The idea of capping the price of Russian oil and gas exports sounds good in theory, but it might be better to test methods for energy rationing.


Today the G7 governments talked bravely about their commitment to phase out dependency on Russian energy and prevent Russia from profiting from its war of aggression. They welcomed the decision of the European Union to explore with international partners ways to curb rising energy prices, including the feasibility of introducing temporary import price caps.

Well, good luck with that.

If Europe wanted to stop Russian profiteering it would simply stop buying Russian gas. But it can’t. The countries of eastern Europe need it to keep warm in winter and Germany needs it to power its industry. For now, the mathematics of supply and demand are working in Russia’s favour. Talk of energy price caps may play to consumers hoping that something can be done, but it looks like a distraction from the prospect of social unrest and political fragmentation in Europe.

This could be the moment to test the systems and practical procedures for energy rationing

Russia used to supply 350 million cubic metres of gas per day to Europe but has cut that closer to 120 million. The price has gone up six times, from €20 per megawatt hour before the February invasion to €120. So Vladimir Putin is making twice as much money from selling one-third the amount of gas.

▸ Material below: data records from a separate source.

DFT results

Crystal  Space group  System  Method  Remark  Result
O-deficient site (V_O) with added S close to the a-Al₂O₃/a-InGaZnO₄ interface  -  at a depth of 0.4 Å in amorphous Al₂O₃ from interface 2  DFT-r2SCAN  one site in one model; a nearby site is lower; a lower state of another sort isn't counted; includes a wider rearrangement of the stack; not checked against measurements  energy released on binding a free S atom, with the defect in charge state +1 both before and after 3.01 eV
a-InGaZnO₄ obtained at a quenching rate of 270 K ps⁻¹  -  O atom (neighbours Zn at 1.92 Å (which has 4 O), In at 2.07 Å (5 O), In at 2.20 Å (6 O)), quenched, defect-free, sample ID 1, 1 eV broadening applied, energy calibrant: measured ZnO peak  r2SCAN with half a core hole  not checked against measurements; a learned potential made the glass  O K-edge XANES peak height (absolute cross section, peak 1 of 2) 1.12 Mb; O K-edge XAS peak cross-section (peak 2 of 2) 0.75 Mb
Si2N2O  Cmc21  C on N's site next to a vacancy of N, charge -1, spin 1/2, about C1 symmetry, nucleus: O with 2 Si at 1.62 to 1.64 Å, 1.64 Å from the atom with the most spin  PBEsol on HSE06 geometries  -  Fermi contact hyperfine coupling a_iso of ¹⁷O -29.3 MHz; axial component of the ¹⁷O hyperfine tensor, (A∥ − A_iso)/2 -6.33 MHz; eQV_zz/h at the ¹⁷O nucleus -4.99 MHz; local spin population from Voronoi analysis 0.042 electrons
gas-phase reaction Sr(tfac)2 → Sr(tfac) + tfac  -  tfac: trifluoroacetylacetonato  a collision-limit estimate on ωB97M-V//PBE0-D3(BJ)  not checked against measurements  upper bound on log10(k∞/s⁻¹) at 200 °C -36.6; upper bound on log10(k∞/s⁻¹) at 300 °C -26.6; upper bound on log10(k∞/s⁻¹) at 400 °C -19.6
gas-phase dissociative ionization e⁻ + Rh(EtCp)(C2H4) → Rh(C2H4)⁺ + EtCp + 2 e⁻  -  -  B2GP-PLYP-D3(BJ)//ωB97X-D3(BJ)  not checked against measurements  minimum energy thermochemically required for the reaction at 0 K 10.78 eV
Ti(CH3CH(CH3)O)3(CH3C(CH3)O) adsorbed on Si-terminated C49-TiSi2(021) (axes a < c < b)  -  -  rev-vdW-DF2  this method missed its lab check  formation energy (reference phases: Ti(s), CH₄(g), H₂O(g), H₂(g)) 2.42 eV
B(SiH₃)⁻(g) → B⁻(g) + SiH₃(g)  -  -  ωB97M-V//ωB97X-D3(BJ)  not checked against measurements  fragmentation energy at 0 K 3.17 eV
unsupported 8-cation-layer HfO₂ (011) slab cleaved from the monoclinic P21/c phase  -  2 F in place of one O, substitution density 3 per 37 Å² on each surface  r2SCAN+rVV10  not checked against measurements  average bond length of surface F bonded to 1 cation 1.87 Å; mean Bader charge on surface fluorine atoms coordinated to 1 cation -0.64 e; average bond length of 2-fold coordinated surface F 2.11 Å; mean Bader charge q_B of μ_2-F at the surface -0.73 e; average bond length of 3-fold coordinated surface F 2.20 Å; mean Bader charge q_B of μ_3-F at the surface -0.77 e
the gas-phase reaction VBr4 + H2O → VBr3(OH) + HBr  -  -  ωB97M-V//PBE0-D3(BJ)  not checked against measurements; the barrier from the reactants' complex may be much higher  single-step enthalpy barrier at 298 K from separated reactants 42.5 kJ/mol; G_TS − ΣG(separated reactants) at 298 K and 1 bar, one step 83 kJ/mol; G_TS − ΣG(separated reactants) at 500 K and 1 bar, one step 111 kJ/mol; G_TS − ΣG(separated reactants) at 700 K and 1 bar, one step 138 kJ/mol
an adatom of H on free-standing monolayer GaS  -  -  r2SCAN+rVV10  the same atoms are lower as another defect; not checked against measurements  uncharged-defect formation energy (μ from H₂ gas) 1.91 eV
gaseous ZnMe2(NHMe2)⁺  -  doublet, cation of: (dimethylamine)dimethylzinc  ωB97X-D3(BJ)  -  q_Hirshfeld(Zn) 0.54 e; lowest net Hirshfeld charge of an individual CH₃ ligand -0.08 e; most positive Hirshfeld charge of an individual coordinated methyl group 0.14 e; Hirshfeld charge on the dimethylamine ligand 0.40 e; Hirshfeld spin population ρ_spin(Zn) 0.13; lowest spin population on any one methyl ligand from Hirshfeld analysis 0.17
4H-SiC  -  Mo dopant on a C site, 4H polytype, hexagonal C site, charge state +2, Mo relaxed off-center, resembling a vacancy-interstitial pair, free-carrier scattering neglected, defect concentration 1×10²⁰ cm⁻³, RTA at 300 K  PBEsol (partly with r2SCAN force constants) + T-matrix and Boltzmann transport  the same calculation in r2SCAN missed its lab check on dopants that give free carriers; the defect's scattering is probably a little low; from a small supercell, whose images affect the defect strongly  frequency at which the cumulative κ_L reaches 50% of its total 2.0 THz; phonon MFP Λ at κ_cum/κ_L = 50% 1700 nm
Ru in place of one Ni atom in the top plane of the ferromagnetic Ni(111) surface  -  -  RPBE on rescaled rev-vdW-DF2 geometries  the same calculation in rev-vdW-DF2 missed its lab check on pure metals  incorporation energy of Ru in place of Ni with respect to crystalline Ru and ferromagnetic crystalline Ni 0.48 eV; impurity segregation energy, E(this site) − E(same site type 4.0 Å deep) 0.04 eV
interstitial H2O (molecular or as 2 OH) in a-In-Ga-Zn-O with In:Ga:Zn = 3:1:1  -  mean over sites beside voids, Fermi level at the conduction band minimum, against water vapour  HSE06 (relaxed in HSE06)  a learned potential made the glass; not checked against measurements, and a related check on crystals missed; without dispersion  formation energy (charge 0, as two hydroxyls) -0.90 eV; formation energy (charge 0, as a whole molecule) -0.42 eV
Cu(111) (clean surface)  -  ordered monolayer of the phosphonic acid C6H2F5O3P (R-PO(OH)2 → RPO3H* + ½ H2, R = pentafluorophenyl), coverage 3.64 molecules nm⁻², 2 per surface cell  rev-vdW-DF2  not checked against measurements  ΔE_rxn per molecule (vs uncoated surface + gas, negative if favourable) -1.67 eV; SAM formation energy per area vs the unfunctionalized surface and gas-phase precursor (favorable when negative) -6.1 eV/nm²; bare-surface work function Φ_0 5.05 eV
the gas-phase dissociative electron attachment e⁻ + RhH(OAc)2 → Rh(OAc)2 + H⁻  -  -  ωB97M-V//ωB97X-D3(BJ)  not checked against measurements  minimum energy thermochemically required for the reaction at 0 K 1.73 eV
gas-phase dissociative ionization e⁻ + GaMe(dmae) → GaMe⁺ + dmae + 2 e⁻  -  dmae: 2-dimethylaminoethoxo  r2SCAN-D4//ωB97X-D3(BJ)  not checked against measurements  minimum energy thermochemically required for the reaction at 0 K 10.46 eV
NiF2 adsorbed on Ni/Si-terminated NiSi(010) (axes b < a < c)  -  -  rev-vdW-DF2  this method missed its lab check on binding energies; some starts fell apart, so it may be short-lived  harmonic Gibbs free energy of adsorption at 10 Pa and 200 °C -2.01 eV; harmonic Gibbs free energy of adsorption at 10 Pa and 300 °C -1.75 eV; harmonic Gibbs free energy of adsorption at 10 Pa and 400 °C -1.50 eV
cubic Sc2O3  Ia-3  Cu on Sc's site, on the 8a site with 6 O neighbours at a mean 2.12 Å  r2SCAN with HSE06 band edges  less sure for a partly filled d or f shell; the host's gap may be too narrow; this method missed its lab check  trap level E_t − E_v (1+/0) 0.82 eV; trap depth E_c − E_t (1+/0) 4.87 eV; trap level E_t − E_v (0/1-) 2.28 eV; trap depth E_c − E_t (0/1-) 3.42 eV; trap level E_t − E_v (1-/2-) 3.77 eV; trap depth E_c − E_t (1-/2-) 1.93 eV
2H-WSe₂  P6₃/mmc, No. 194  Cl dopant on a Se site, 2H phase, at the experimental lattice parameters, q = +1  DFT-r2SCAN  -  avg. Bader charge (3 W sites, 2.5 Å from defect center) 1.11 e; Bader effective charge of an individual Se atom at a distance of 3.2 Å from the defect center -0.52 e; avg. Bader charge (6 Se sites, 3.3 Å from defect center) -0.53 e; avg. Bader charge (3 Se sites, 3.8 Å from defect center) -0.55 e; avg. Bader charge (2 W sites, 4.1 Å from defect center) 1.08 e; avg. Bader charge (4 Se sites, 4.6 Å from defect center) -0.51 e
O-vacancy defect in a sandwich of W(110), amorphous Al₂O₃ and W(110)  -  site in the amorphous Al₂O₃ film with 3 Al bonds, 3.7 Å from the electrode's outermost plane at interface 1, 8.8×10¹³ cm⁻²  LAK  one site in one model; unstable Bader basins  defect-induced gain in Bader electrons of the electrode 0.09
diamond cubic Si  Fd-3m  Tl on Si's site, charge 0, spin 1/2, about C3v symmetry, nucleus: Si with 4 Si at 2.35 to 2.36 Å, 7.89 Å from the atom with the most spin, mean of 3 alike  DD-PBE0 on HSE06 geometries  probably depends on the cell's size; the isotropic part lacks core polarization  Si-29 contact hyperfine constant -1.64 MHz; b(²⁹Si) (A∥ = a + 2b) -1.55 MHz
gas-phase dissociative electron attachment e⁻ + MoO2Cl2(OMe2) → MoO2Cl(OMe2) + Cl⁻  -  -  PBE0-D3(BJ)//ωB97X-D3(BJ)  not checked against measurements  minimum energy thermochemically required for the reaction at 0 K -0.03 eV
Au2Bi  Fd-3m  r2SCAN structure  PBEsol + Boltzmann transport with a constant mean free path  the same calculation in r2SCAN missed its lab check  effective carrier density derived from the magnitude of the averaged Hall coefficient at 295 K 2.69 ×10²² cm⁻³; Hall mobility per nm of mean free path at 295 K 0.942 cm² V⁻¹ s⁻¹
According to DFT-LDA, AlZn3 [No. 194] (remark: doubtful: it includes the strain energy of another functional's geometry) has a mixing energy relative to Al and Zn in the P63/mmc structure of 49.34 meV per atom.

Task: estimate the LAK ΔSCF on r2SCAN geometries result for an O atom (neighbours Zn at 1.93 Å (which has 4 O), Zn at 1.98 Å (4 O), Zn at 2.05 Å (4 O), In at 2.22 Å (6 O); 2.14 Å from the defect) at an O vacancy (charge +2; the missing O was bonded to 3 In and 1 Zn; nearest metals Zn at 1.7 Å, In at 2.6 Å, In at 2.7 Å, In at 2.8 Å and Zn at 3.2 Å) in amorphous In-Zn mixed oxide with a molar In-to-Zn ratio of 1:3 (remark: not checked against measurements; a learned potential made the glass; includes a lasting rearrangement of the glass; without the cell's charged background, about 0.2 eV higher per unit of positive charge).
Answer: O 1s binding energy relative to the average for oxygen in the defect-free film 0.09 eV

Task: estimate the HSE06 ΔSCF on r2SCAN geometries result for an O atom (neighbours Ga at 1.84 Å (which has 4 O), Ga at 1.87 Å (4 O), In at 2.09 Å (5 O)) in amorphous oxide with a metal composition of In:Ga:Zn = 1:3:6 (defect-free, quenched sample 2) (remark: not checked against measurements; a learned potential made the glass).
Answer: O 1s binding energy relative to the average for oxygen in the defect-free film 0.73 eV

Task: estimate the LAK ΔSCF on r2SCAN geometries result for an O atom (bonded to 3 Hf at 2.01 to 2.27 Å; 1.7 Å from the defect's centre; 3.5 Å into the amorphous HfO2 from the electrode's outer plane) at an O vacancy (2.0 Å into the amorphous HfO2 from the electrode's outer plane) in a stack of amorphous HfO2 between TiN(001) electrodes (remark: atoms' shifts narrowly missed their lab check; one small model of the interface; the stack has a lower, rebuilt form; the shift's zero is unsure by a few tenths of an eV).
Answer: O 1s XPS chemical shift from the mean binding energy 3–5.5 Å from the metal electrode in defect-free amorphous HfO2 -0.04 eV

Task: estimate the PBEsol ΔSCF on r2SCAN+rVV10 geometries result for an O atom (in C2HF3O2; bonded to H and C) of reacted CF3COOH (inserted into a surface Si-Si bond) on Si(100)-(2×1), with one H on each dimer atom (coverage 0.85 per nm²) (remark: not checked against measurements; other products may be lower).
Answer: O 1s core-level shift with respect to the O atom bound to H and C in gaseous CF3COOH -3.35 eV

Q: What does r2SCAN ΔSCF give for an O atom (neighbours Ga at 1.88 Å (which has 5 O), Ga at 1.94 Å (5 O), Ga at 1.96 Å (5 O); 2.52 Å from the defect) at interstitial H (charge -1; as H on metal; nearest metals Ga at 1.6 Å, Ga at 2.1 Å, Ga at 2.8 Å, Ga at 2.8 Å and Ga at 3.5 Å) in a-Ga2O3 (remark: not checked against measurements; a learned potential made the glass; usually not the lowest form at this charge; without the cell's charged background, about 0.2 eV higher per unit of positive charge)?
A: The O 1s binding energy relative to the average for oxygen in the defect-free film is -0.72 eV.

Task: estimate the r2SCAN ΔSCF result for an O atom (neighbours Zn at 1.96 Å (which has 4 O), Zn at 2.06 Å (5 O), In at 2.11 Å (4 O), In at 2.17 Å (6 O)) in amorphous oxide with a metal composition of In:Ga:Zn = 2:1:2 (defect-free, quenched sample 1) (remark: not checked against measurements; a learned potential made the glass).
Answer: O 1s binding energy relative to the average for oxygen in the defect-free film 0.31 eV

Computed values

Pb2SnHgTe4 (P4/mmm), +4.5% biaxial strain in the (110) plane, other dimensions held
functional: GGA-PBEsol
mean distance to the nearest neighbour: 3.142 Å
shortest distance from Hg to its first shell of neighbours: 3.139 Å
longest distance from Hg to its first shell of neighbours: 3.463 Å

wurtzite CdSe, +1.5% biaxial strain parallel to (0001)
functional: r²SCAN
remark: without LO-TO splitting
top optical phonon: 182 cm⁻¹

NbPbO3 (Pm-3m, #221)
functional: AM05
volume: 13 Å³ per atom

Ge3SSe2 (I4/mmm)
functional: GGA-PBEsol
volume: 21 Å³ per atom

Zn5Se2Te3 (Cm, #8)
functional: WC
remark: doubtful: it includes the strain energy of another functional's geometry
energy of formation: -0.4 eV per atom

Rb2MgCaF6 (Fm-3m, #225), +0.5% uniaxial strain parallel to [001]
functional: HSE06@PBE
computed smallest direct gap: 8.896 eV

Mg2Zn3O5 (Cm), -1% biaxial strain in the (001) plane
functional: rigid-ion Morse (force field)
energy relative to the unstrained cell: 0.839 meV/atom
mean in-plane stress, positive in tension: -1.159 GPa

InSc2N3 (C2/m, #12), -2.4% biaxial strain parallel to (001)
functional: DFT-LDA
remark: doubtful
energy relative to the unstrained cell: 19.69 meV/atom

{"compound": "MgCd2Sc6In3", "space_group": "C2/m", "method": "r²SCAN", "remark": "doubtful: the cell and its end members may not have kept one structure", "energy of mixing ΔE_mix (reference states: MgSc2In and CdSc2In, both in space group P4/mmm) [meV/atom]": 0.509}
{"compound": "Mg2CdSc6In3", "space_group": "C2/m", "method": "PET-OMat-S (machine-learned potential)", "remark": "doubtful: the cell and its end members may not have kept one structure", "energy of mixing ΔE_mix (reference states: MgSc2In and CdSc2In, both in space group P4/mmm) [meV/atom]": 5.221}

Calculated properties

PW91 gives GeScInTe4 (space group Cmme, orthorhombic) (remark: doubtful: it includes the strain energy of another functional's geometry) an energy relative to the I-4m2 order of -5.847 meV/atom.
PET-MAD-S 1.6 (machine-learned potential) gives hafnium monosilicide (space group P63/mmc, hexagonal) (started as wurtzite) a volume of 24.0 Å³/atom. In the lab, HfSi (Pnma) shows a volume of 16.97 Å³/atom (diffraction).
DFT (PBEsol) gives TaW2N3 (space group P-6m2, hexagonal) (+1% uniaxial strain along [0001]) a calculated band gap of 0.00 eV.
DFT (PBEsol) gives Ga4N3As (space group P3m1, trigonal) a volume of 13.7 Å³/atom.
DFT-LDA predicts that AgCu5Sn2 (space group Pm, monoclinic) (+1.6% uniaxial strain along [001]) has a longest distance from Sn to its first shell of neighbours of 2.924 Å and a mean transverse strain of -0.656 %.
DFT (r2SCAN) gives BaSrZrNbO6 (space group F-43m, cubic) a formation energy of -3.37 eV/atom.
DFT (PBE) predicts that CuAgAl (space group Pmmm, orthorhombic) (remark: doubtful: it includes the strain energy of another functional's geometry) has a formation energy of 0.26 eV/atom.
DFT (r2SCAN) predicts that MnMg2In (space group Fm-3m, cubic) has a bulk modulus of 49 GPa.
DFT (PBEsol) predicts that Sc2O2Se (space group I4/mmm, tetragonal) (at 5 GPa) has a mean electron effective mass of 3.07 m_e.
PET-MAD-S 1.6+D3(BJ) (machine-learned potential) gives ordered MoS1.25Se0.75 (space group Pm, monoclinic) (+0.8% biaxial strain in the (001) plane) an energy relative to the unstrained cell of 1.806 meV/atom and a mean in-plane stress, positive in tension of 1.871 GPa.
MACE-MPA-0 (machine-learned potential) gives Mg3Hg5S7Se (space group P3m1) a bulk modulus of 49 GPa.
DFT (r2SCAN) predicts that fluorite-type silicon dioxide has an energy relative to the C2221 structure of 1345 meV/atom.
optB88-vdW gives titania(B) (space group C2/m, monoclinic) (+2.4% biaxial strain in the (010) plane) (remark: doubtful) a hole mass (harmonic mean over directions) of 2.774 m_e. In experiments on unstrained TiO2 (anatase, I41/amd), the hole mass is 0.8 m_e.
DFT (PBEsol) gives Ga2PN (space group P-4m2, tetragonal) (at 4 GPa) a volume of 14.9 Å³/atom.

Sources covering the energy sector suggest that Europe might just make it through a winter of average temperatures if supplies continue at this rate. But it will be tight. Europe will be running on empty by March.

And it will only manage that if there is no cold snap in Europe and if temperatures don’t rise too high in Asia. Europe is importing more liquefied natural gas (LNG) from Asia.

In the short term this is very bad news for the environment. Seeking a premium for its LNG by selling it in Europe, Asian countries are burning more coal to meet domestic energy needs. If they endure a hot summer, they may keep their LNG to power their air conditioners. Some countries in Europe are burning more coal too.


In the long term, persistently high prices destroy demand and countries will build out renewables. But that will be a long investment cycle. Hydrogen power isn’t going to cover more than a few percentage points worth of Europe’s energy needs in the next decade. Oil companies see a better return from expanding existing fields than building new capacity at a time of rising costs of debt and equity capital.

What do we face then? Maybe, 15 years of high energy prices before they decline after the hump of capital investment in new sources.

More worryingly, what happens this winter if Russia cuts exports again and Asia reduces supplies of LNG in another summer of record high temperatures?

The coming test for European solidarity will be on how to share dwindling supplies between freezing eastern Europeans and energy-intensive German industry. Putin is a master of spreading disunity among his foes: from the weaponization of refugees moving from north Africa into Europe to his interference in European elections..

Price caps are a nice idea in theory and may make a good headline for voters. However, this could be the moment to test the systems and practical procedures for energy rationing.